WORK ORDER 1: According to the text on scale arguments below, what should you specify to remove missing values from a discrete scale?
WORK ORDER 2: Say whether each statement agrees with the text on scale arguments, answering yes or no and quoting the deciding words: (a) setting name to NULL leaves out the legend title; (b) a character vector of labels may differ in length from breaks; (c) the default for drop is FALSE.

GIVEN PASSAGE:
Arguments passed on to ggplot2::discrete_scale

name

The name of the scale. Used as the axis or legend title. If waiver(), the default, the name of the scale is taken from the first mapping used for that aesthetic. If NULL, the legend title will be omitted.

labels

One of:

  • NULL for no labels

  • waiver() for the default labels computed by the transformation object

  • A character vector giving labels (must be same length as breaks)

  • An expression vector (must be the same length as breaks). See ?plotmath for details.

  • A function that takes the breaks as input and returns labels as output. Also accepts rlang lambda function notation.

limits

One of:

  • NULL to use the default scale values

  • A character vector that defines possible values of the scale and their order

  • A function that accepts the existing (automatic) values and returns new ones. Also accepts rlang lambda function notation.

na.translate

Unlike continuous scales, discrete scales can easily show missing values, and do so by default. If you want to remove missing values from a discrete scale, specify na.translate = FALSE.

drop

Should unused factor levels be omitted from the scale? The default, TRUE, uses the levels that appear in the data; FALSE includes the levels in the factor. Please note that to display every level in a legend, the layer should use show.legend = TRUE.

guide

A function used to create a guide or its name. See guides() for more information.

call

The call used to construct the scale for reporting messages.

super

The super class to use for the constructed scale

values

A list of functions (including purrr-like lambda syntax) that define how each cell's grob (graphical object) should be drawn.

aesthetics

Character string or vector of character strings listing the name(s) of the aesthetic(s) that this scale works with. This can be useful, for example, to apply colour settings to the colour and fill aesthetics at the same time, via aesthetics = c("colour", "fill").

breaks

One of:

  • NULL for no breaks

  • waiver() for the default breaks (the scale limits)

RECORDS:
Computed values

With PET-OMAD-S (machine-learned potential), we obtain for Al2Ga2PAs3 (F-43m) an empirically predicted hardness H_V of 5.670 GPa, a longitudinal sound speed in the polycrystalline material of 5.309 km/s, an isotropic aggregate V_S of 2.987 km/s and a Debye temperature from elastic constants of 352.3 K.
With PBEsol, we obtain for GaSb an empirically predicted hardness H_V of 4.649 GPa, a longitudinal sound speed in the polycrystalline material of 4.103 km/s, an isotropic aggregate V_S of 2.350 km/s and a Debye temperature from elastic constants of 254.4 K. In experiments on it, the microindentation hardness is 4.48 GPa, the longitudinal speed of sound is 4.26 km/s (298 K), the transverse speed of sound is 2.52 km/s and the Debye temperature is 266 K (referred to 0 K).
With GFN1-xTB (tight binding), we obtain for Ge an empirically predicted hardness H_V of 4.922 GPa, a longitudinal sound speed in the polycrystalline material of 4.776 km/s, an isotropic aggregate V_S of 2.567 km/s and a Debye temperature from elastic constants of 294.3 K. As measured, it has a microindentation hardness of 7.644 GPa, a longitudinal speed of sound of 5400 m/s (low frequency), a transverse speed of sound of 3.1 km/s (293 K) and a Debye temperature of 378 K (diamond).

- In2Al3GaAs4Sb2 (space group P1): GGA-PBEsol (remark: doubtful: it relaxed to a cell whose proportions differ from the given one's by over 8%) V/N 26.4 Å³/atom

EXERCISE OUTPUT 1: na.translate = FALSE

EXERCISE OUTPUT 2:
(a) Yes: "If NULL, the legend title will be omitted."
(b) No: "A character vector giving labels (must be same length as breaks)".
(c) No: "The default, TRUE, uses the levels that appear in the data".